**Task to complete:**
Use the text on areas of child development to answer these questions.
(a) Which three areas of development are listed under Fine Arts?
(b) Which two kinds of motor skills are listed under Physical Development?
(c) According to the section on Technology Applications, what does working on a computer take away?

**Passage shown:**
•••
Areas of development include:

  • People, past and present
  • Economics
  • Geography
  • Citizenship

 

Fine Arts

 

Children love art! They learn to express themselves and recognize how other people express themselves through the fine arts.

 

Areas of development include:

  • Art
  • Music
  • Dramatic expression

 

Physical Development

 

Movement is the center of a child’s life. They learn so much by moving through their day and this world. Physical activity promotes cognition and helps enhance a child’s social skills and self-esteem through group participation.

 

Areas of development include:

  • Gross motor skills
  • Fine motor skills

 

Technology Applications

 

The use of computers is important for young children. It enhances their learning environment while teaching children to acquire information and possibly communicate with
others. We chose not to have computers at CPCS because the majority of the children have access to computers at home. Working on a computer takes away the social interaction time, so computers can be done at home and the social interaction can occur in the classroom.
•••
**Recorded data:**
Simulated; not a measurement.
{"series": "A metal's adatom takes a ligand from the terrace and desorbs (the metal and its face: W on W(110); the atoms of that element that it already has: 3; its other ligands, which are O atoms: 1; the atoms of that element on the cell's terrace: 4)", "what_changes": "the element that it takes", "about": "These values are gathered from the members' own records, and the series may have further members that aren't given here. A pair of members is compared in the methods that have both. The methods disagree on it if two put it in opposite orders, each by more than any stated margin, and it's otherwise too close to tell if one is within that margin. Signs are counted likewise. A percentage is null where the mean size is within the margin. Agreement between methods doesn't show that they're right.", "quantities": [{"quantity": "the reaction energy of the ligand's uptake, to the lowest adsorbed product found, in eV", "methods_and_checks": ["Plane-wave PAW DFT on slabs in the DFT code, with no zero-point terms. A learned potential proposed the structures, r²SCAN+rVV10 converged them, and any other method is a single point on those. This sort of step hasn't been checked against measurements. In a related check of 14 measured bonds of H, O, Cl and I atoms to metals, r²SCAN+rVV10 overbound by a mean 12% (28% in the four with a halogen), where RPBE erred by 5%. RPBE has no dispersion term, so can put a state that dispersion binds, as it does a large adsorbed molecule, far too high. The methods' agreement is therefore also counted without it."], "members": [{"member": "F", "r²SCAN+rVV10": 0.72, "rev-vdW-DF2": 0.73, "RPBE": 0.72}, {"member": "Cl", "note": "Its own record lists a doubt. From a lower form of the surface that its path met, it's 0.18 eV higher in r²SCAN+rVV10.", "r²SCAN+rVV10": 0.81, "rev-vdW-DF2": 0.76, "RPBE": 0.47}], "agreement": {"margin": 0.03, "all methods but RPBE": {"on_each_member's_sign": {"agree": 2, "disagree": 0}, "on_each_pair's_order": {"agree": 0, "disagree": 0, "too_close_to_tell": 1}}, "all methods": {"on_each_member's_sign": {"agree": 2, "disagree": 0}, "on_each_pair's_order": {"agree": 0, "disagree": 1}}, "rev-vdW-DF2 against r²SCAN+rVV10": {"on_each_member's_sign": {"agree": 2, "disagree": 0}, "on_each_pair's_order": {"agree": 0, "disagree": 0, "too_close_to_tell": 1}, "mean_difference": -0.02, "mean_absolute_difference_as_percent_of_the_mean_size": 3.9, "mean_absolute_difference_in_changes_between_members_as_percent_of_their_mean_size": 66.7}, "RPBE against r²SCAN+rVV10": {"on_each_member's_sign": {"agree": 2, "disagree": 0}, "on_each_pair's_order": {"agree": 0, "disagree": 1}, "mean_difference": -0.17, "mean_absolute_difference_as_percent_of_the_mean_size": 22.2, "mean_absolute_difference_in_changes_between_members_as_percent_of_their_mean_size": 377.8}}}, {"quantity": "the desorption energy of the lowest adsorbed product found, in eV", "methods_and_checks": ["Plane-wave PAW DFT on slabs in the DFT code, with no zero-point terms. A learned potential proposed the structures, r²SCAN+rVV10 converged them, and any other method is a single point on those. This sort of step hasn't been checked against measurements. In a related check of 14 measured bonds of H, O, Cl and I atoms to metals, r²SCAN+rVV10 overbound by a mean 12% (28% in the four with a halogen), where RPBE erred by 5%. RPBE has no dispersion term, so can put a state that dispersion binds, as it does a large adsorbed molecule, far too high. The methods' agreement is therefore also counted without it."], "members": [{"member": "F", "r²SCAN+rVV10": 3.54, "rev-vdW-DF2": 2.99, "RPBE": 1.51}, {"member": "Cl", "note": "Its own record lists a doubt.", "r²SCAN+rVV10": 5.13, "rev-vdW-DF2": 4.6, "RPBE": 2.51}], "agreement": {"margin": 0.03, "all methods but RPBE": {"on_each_member's_sign": {"agree": 2, "disagree": 0}, "on_each_pair's_order": {"agree": 1, "disagree": 0}}, "all methods": {"on_each_member's_sign": {"agree": 2, "disagree": 0}, "on_each_pair's_order": {"agree": 1, "disagree": 0}}, "rev-vdW-DF2 against r²SCAN+rVV10": {"on_each_member's_sign": {"agree": 2, "disagree": 0}, "on_each_pair's_order": {"agree": 1, "disagree": 0}, "mean_difference": -0.54, "mean_absolute_difference_as_percent_of_the_mean_size": 12.5, "mean_absolute_difference_in_changes_between_members_as_percent_of_their_mean_size": 1.3}, "RPBE against r²SCAN+rVV10": {"on_each_member's_sign": {"agree": 2, "disagree": 0}, "on_each_pair's_order": {"agree": 1, "disagree": 0}, "mean_difference": -2.33, "mean_absolute_difference_as_percent_of_the_mean_size": 53.6, "mean_absolute_difference_in_changes_between_members_as_percent_of_their_mean_size": 37.1}}}, {"quantity": "the reaction energy, to the product in the gas, in eV", "methods_and_checks": ["Plane-wave PAW DFT on slabs in the DFT code, with no zero-point terms. A learned potential proposed the structures, r²SCAN+rVV10 converged them, and any other method is a single point on those. This sort of step hasn't been checked against measurements. In a related check of 14 measured bonds of H, O, Cl and I atoms to metals, r²SCAN+rVV10 overbound by a mean 12% (28% in the four with a halogen), where RPBE erred by 5%. RPBE has no dispersion term, so can put a state that dispersion binds, as it does a large adsorbed molecule, far too high. The methods' agreement is therefore also counted without it."], "members": [{"member": "F", "r²SCAN+rVV10": 4.26, "rev-vdW-DF2": 3.72, "RPBE": 2.24}, {"member": "Cl", "note": "Its own record lists a doubt. From a lower form of the surface that its path met, it's 0.18 eV higher in r²SCAN+rVV10.", "r²SCAN+rVV10": 5.94, "rev-vdW-DF2": 5.36, "RPBE": 2.98}], "agreement": {"margin": 0.03, "all methods but RPBE": {"on_each_member's_sign": {"agree": 2, "disagree": 0}, "on_each_pair's_order": {"agree": 1, "disagree": 0}}, "all methods": {"on_each_member's_sign": {"agree": 2, "disagree": 0}, "on_each_pair's_order": {"agree": 1, "disagree": 0}}, "rev-vdW-DF2 against r²SCAN+rVV10": {"on_each_member's_sign": {"agree": 2, "disagree": 0}, "on_each_pair's_order": {"agree": 1, "disagree": 0}, "mean_difference": -0.56, "mean_absolute_difference_as_percent_of_the_mean_size": 11.0, "mean_absolute_difference_in_changes_between_members_as_percent_of_their_mean_size": 2.4}, "RPBE against r²SCAN+rVV10": {"on_each_member's_sign": {"agree": 2, "disagree": 0}, "on_each_pair's_order": {"agree": 1, "disagree": 0}, "mean_difference": -2.49, "mean_absolute_difference_as_percent_of_the_mean_size": 48.8, "mean_absolute_difference_in_changes_between_members_as_percent_of_their_mean_size": 56.0}}}]}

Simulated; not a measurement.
{"formula": "Pt2GaGe", "space_group": "Pmmn", "property": "orbital make-up of the electronic states", "method": {"name": "r²SCAN, with Löwdin's projections of the states", "program": "our DFT code", "known_error": "In our tests on 61 crystals, our DFT code and VASP agreed within 0.05 eV on a centre and 1 point on a share nine times in ten, but another choice of orbitals often changes a share by 10 to 60% of itself, and typically moves a centre by 0.1 eV, or by 0.3 for an early metal's d and 0.7 for a metal's p."}, "notes": ["Our DFT code projects the states on free atoms' orbitals, made orthogonal by Löwdin's method, and our own script averages over energy, so counts and shares are approximate.", "A shell's centre is the mean energy of the middle 80% of its filled states, over all its element's atoms, and its marks are the means around their 10% and 90% points. Its count includes its share of the bonds, so a formally empty shell has one too.", "Energies are from the Fermi level, and states are counted down to −12 eV, or −17 for Ga 4s, Ga 4p, Ge 4s and Ge 4p. A shell may have gaps between its marks, so its centre is a mean and needn't be a level. Weight in a distant band can pull a mark far out, and the centre too.", "Densities of states are of both spins, and are converged to about 5%, except beside narrow peaks and in dips. Those at the Fermi level are averaged over about 0.1 eV, so beside a steep edge they take in its tail.", "The rest of the states lies in shells that aren't named, such as most elements' outer s, or in no orbital, as between the atoms. Most metals' empty p shells aren't projected on, so their neighbours' counts and shares take in part of that weight.", "These states are calculated without spin–orbit coupling, which would split Pt 5d."], "values": {"filled_shells": {"Pt 5d": {"electrons_per_atom": 8.9, "centre_eV": -4.01, "lower_mark_eV": -6.3, "upper_mark_eV": -2.2}, "Ga 4s": {"electrons_per_atom": 1.3, "centre_eV": -6.83, "lower_mark_eV": -9.0, "upper_mark_eV": -1.9}, "Ga 4p": {"electrons_per_atom": 2.0, "centre_eV": -4.03, "lower_mark_eV": -8.3, "upper_mark_eV": -0.7}, "Ge 4s": {"electrons_per_atom": 1.5, "centre_eV": -9.2, "lower_mark_eV": -11.4, "upper_mark_eV": -2.3}, "Ge 4p": {"electrons_per_atom": 2.6, "centre_eV": -4.42, "lower_mark_eV": -7.5, "upper_mark_eV": -0.8}}, "states_at_the_fermi_level_per_eV_per_atom": 0.33, "mean_states_per_eV_per_atom_in_ranges_from_the_fermi_level": {"−1.5 to 0 eV": 0.31, "−0.3 to 0 eV": 0.33, "0 to 0.3 eV": 0.35, "0 to 1.5 eV": 0.37}, "shares_at_the_fermi_level_percent": {"Pt 5d": 32, "Ge 4p": 29, "Ga 4p": 23, "Ge 4s": 5, "Ga 4s": 5, "the rest": 7}, "states_at_the_fermi_level_per_eV_per_atom_of_its_element": {"Pt 5d": 0.21, "Ga 4s": 0.061, "Ga 4p": 0.3, "Ge 4s": 0.064, "Ge 4p": 0.38}}, "structure": {"origin_choice": 2, "cell": {"a": 3.811, "b": 5.403, "c": 6.605}, "sites": [["Pt", "4e", 0.25, 0.5009, 0.2435], ["Ga", "2a", 0.25, 0.25, 0.5791], ["Ge", "2b", 0.25, 0.75, 0.9118]], "relaxed_in": "r²SCAN", "starting_structure": "a calculated one from the Alexandria database"}, "ground_state": {"method": "r²SCAN", "program": "our DFT code", "energy_above_hull_meV_per_atom": 33, "magnetic_order": "none"}, "notes_on_the_results": {"notes": ["Within 1.5 eV of the Fermi level the density of states, per eV and atom and averaged over about 0.1 eV, is highest (0.40) at +1.20 eV. Within 1.5 eV of the Fermi level it is lowest (0.25) at the lower end of that range.", "The remaining notes are on the crystal's structure and ground state.", "The crystal's relaxation began in space group P2_1/m with 8 atoms in the primitive cell, and ended within 0.03 Å of the higher symmetry of space group Pmmn.", "The crystal lies 33 meV per atom above another structure of this formula, one built by analogy with a form of Pt₂GeSi, in space group P2_1/m."]}, "run_times": {"this_property": ["Our DFT code, r²SCAN single point with density of states (8 atoms, 378 k-points, 2,040-point k-mesh for the density of states): 30 s on 16 vCPUs (AMD EPYC)."]}}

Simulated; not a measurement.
{"formula": "MgSc3S4", "space_group": "I4/mmm", "property": "optical response and colour of a metal", "method": {"name": "r²SCAN", "program": "dft", "known_error": "In our tests on 21 metals, its reflectance near 633 nm missed the measured one by 4 percentage points in the median, but by 19 to 28 in copper, TiN and AuAl₂, and in an earlier test by 38 in VN."}, "notes": ["The spectrum is that of independent particles, without local fields or spin–orbit coupling. The free electrons' damping isn't calculated, but taken as 0.1 eV. The transitions between bands are smeared by 0.1 eV, and their lifetimes, which would smooth peaks and dips, are left out.", "A reflectance is a flat surface's at normal incidence, and the colour is that of its mirror reflection in daylight. They and ε are means over polarisations. The film is free-standing and has that mean ε, and the sunlight is AM1.5G. The sphere is far smaller than the wavelength, and a value for a range is a mean over photon energy. The dip is the lowest clear local minimum from 390 to 750 nm, and its place is only rough.", "The lowest plasmon is taken as the first energy at which ε₁ rises through zero with an ε₂ under 2, or under 5 if that zero is sharp. The strongest peak of energy loss can lie far higher."], "values": {"unscreened_plasma_energy_of_free_electrons_eV": 4.71, "least_unscreened_plasma_energy_over_polarisations_eV": 2.42, "polarisation_of_plasmon_and_onset": "across c", "lowest_plasmon_eV": 2.48, "interband_onset_eV": null, "width_of_clear_window_above_plasmon_eV": 1.27, "reflectance_percent": {"450 nm": 4, "550 nm": 47, "633 nm": 67, "650 nm": 70}, "permittivity_at_633_nm": {"ε1": -4.1, "ε2": 2.4}, "dip_in_reflectance": {"wavelength_nm": 440, "reflectance_percent": 3}, "interband_ε2": {"0.5 eV": 5.7, "0.75 eV": 29, "1 eV": 25, "1.25 eV": 7.7, "1.5 eV": 4.2, "2 eV": 2.0, "3 eV": 0.45, "5 eV": 5.6}, "plasmonic_quality_−ε1/ε2_at_633_nm": 1.7, "colour_CIELAB": {"L*": 74, "a*": 3, "b*": 65, "C*": 66}, "sunlight_absorbed_by_an_opaque_piece_percent": 38, "daylight_through_a_10_nm_film_percent": 81, "width_of_hyperbolic_range_eV": 0.32, "absorption_of_a_small_sphere_in_water_um2_per_um3": {"400 to 700 nm": 41, "700 to 1350 nm": 9.6}, "mean_interband_ε2_from_800_to_2500_nm": 16}, "structure": {"cell": {"a": 5.211, "c": 10.418}, "sites": [["Mg", "2a", 0, 0, 0], ["Sc", "2b", 0, 0, 0.5], ["Sc", "4d", 0, 0.5, 0.25], ["S", "4c", 0, 0.5, 0], ["S", "4e", 0, 0, 0.2432]], "relaxed_in": "r²SCAN", "starting_structure": "a calculated one from the Alexandria database"}, "ground_state": {"method": "r²SCAN", "program": "dft", "energy_above_hull_meV_per_atom": 53, "magnetic_order": "none"}, "notes_on_the_results": {"notes": ["The free electrons' plasma energy is 4.71 eV (5.5 across c and 2.4 along c). The plasmon is given for light polarised across c, where the crystal conducts best. With the transitions between bands, the lowest plasmon lies at 2.48 eV, where that polarisation's ε₁ rises through zero and ε₂, with the free electrons' part, is 1.1. By axis, the lowest plasmons are: 2.48 eV across c and 2.69 eV (a zero at 0.36 eV is too damped) along c.", "Up to 8 eV, the mean ε₂ of the transitions between bands has local peaks of 40 at 0.9 eV and 8.4 at 5.7 eV. For light polarised across c, the ε₂ of the transitions between bands is already over 1 at 0.3 eV, the lowest energy that is looked at, so no onset is given. But it falls under 1 higher up. Counting only energies below 5 eV, it stays there longest from 2.42 eV, and that stretch ends at 3.75 eV. It stays under 1 from the plasmon up to 3.75 eV, which is a clear window of 1.27 eV.", "At 633 nm, depending on the polarisation, it reflects 66% across c and 70% along c, a contrast of 4 points.", "Between 0.5 and 5 eV, a small sphere of it in water absorbs with its most prominent peak at 1.95 eV, where its cross-section for each volume is 89 μm² per μm³ and ε is −3.2 + 1.8i for the polarisation that absorbs most. The sphere's plasmon needs ε₁ near −3.5 and a small ε₂.", "From 0.41 eV to 0.73 eV the crystal is hyperbolic: ε₁ is negative for one polarisation and positive for another, and in both larger in size than ε₂. The loss matters least at 0.52 eV, where ε is −104 + 24i across c and 37 + 15i along c. Its lower end is set by the positive ε₁, and just beyond it ε is 12 + 15i along c. Its upper end is set by the positive ε₁, and just beyond it ε is 65 + 70i along c."]}, "run_times": {"this_property": ["r²SCAN single point with independent-particle optics (8 atoms, 432 k-points, 93 bands, k·p interpolation between the k-points): 49 s on 4 vCPUs (AMD EPYC)."]}}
•••
**Written answer:**
(a) Art, music and dramatic expression.
(b) Gross motor skills and fine motor skills.
(c) Social interaction time.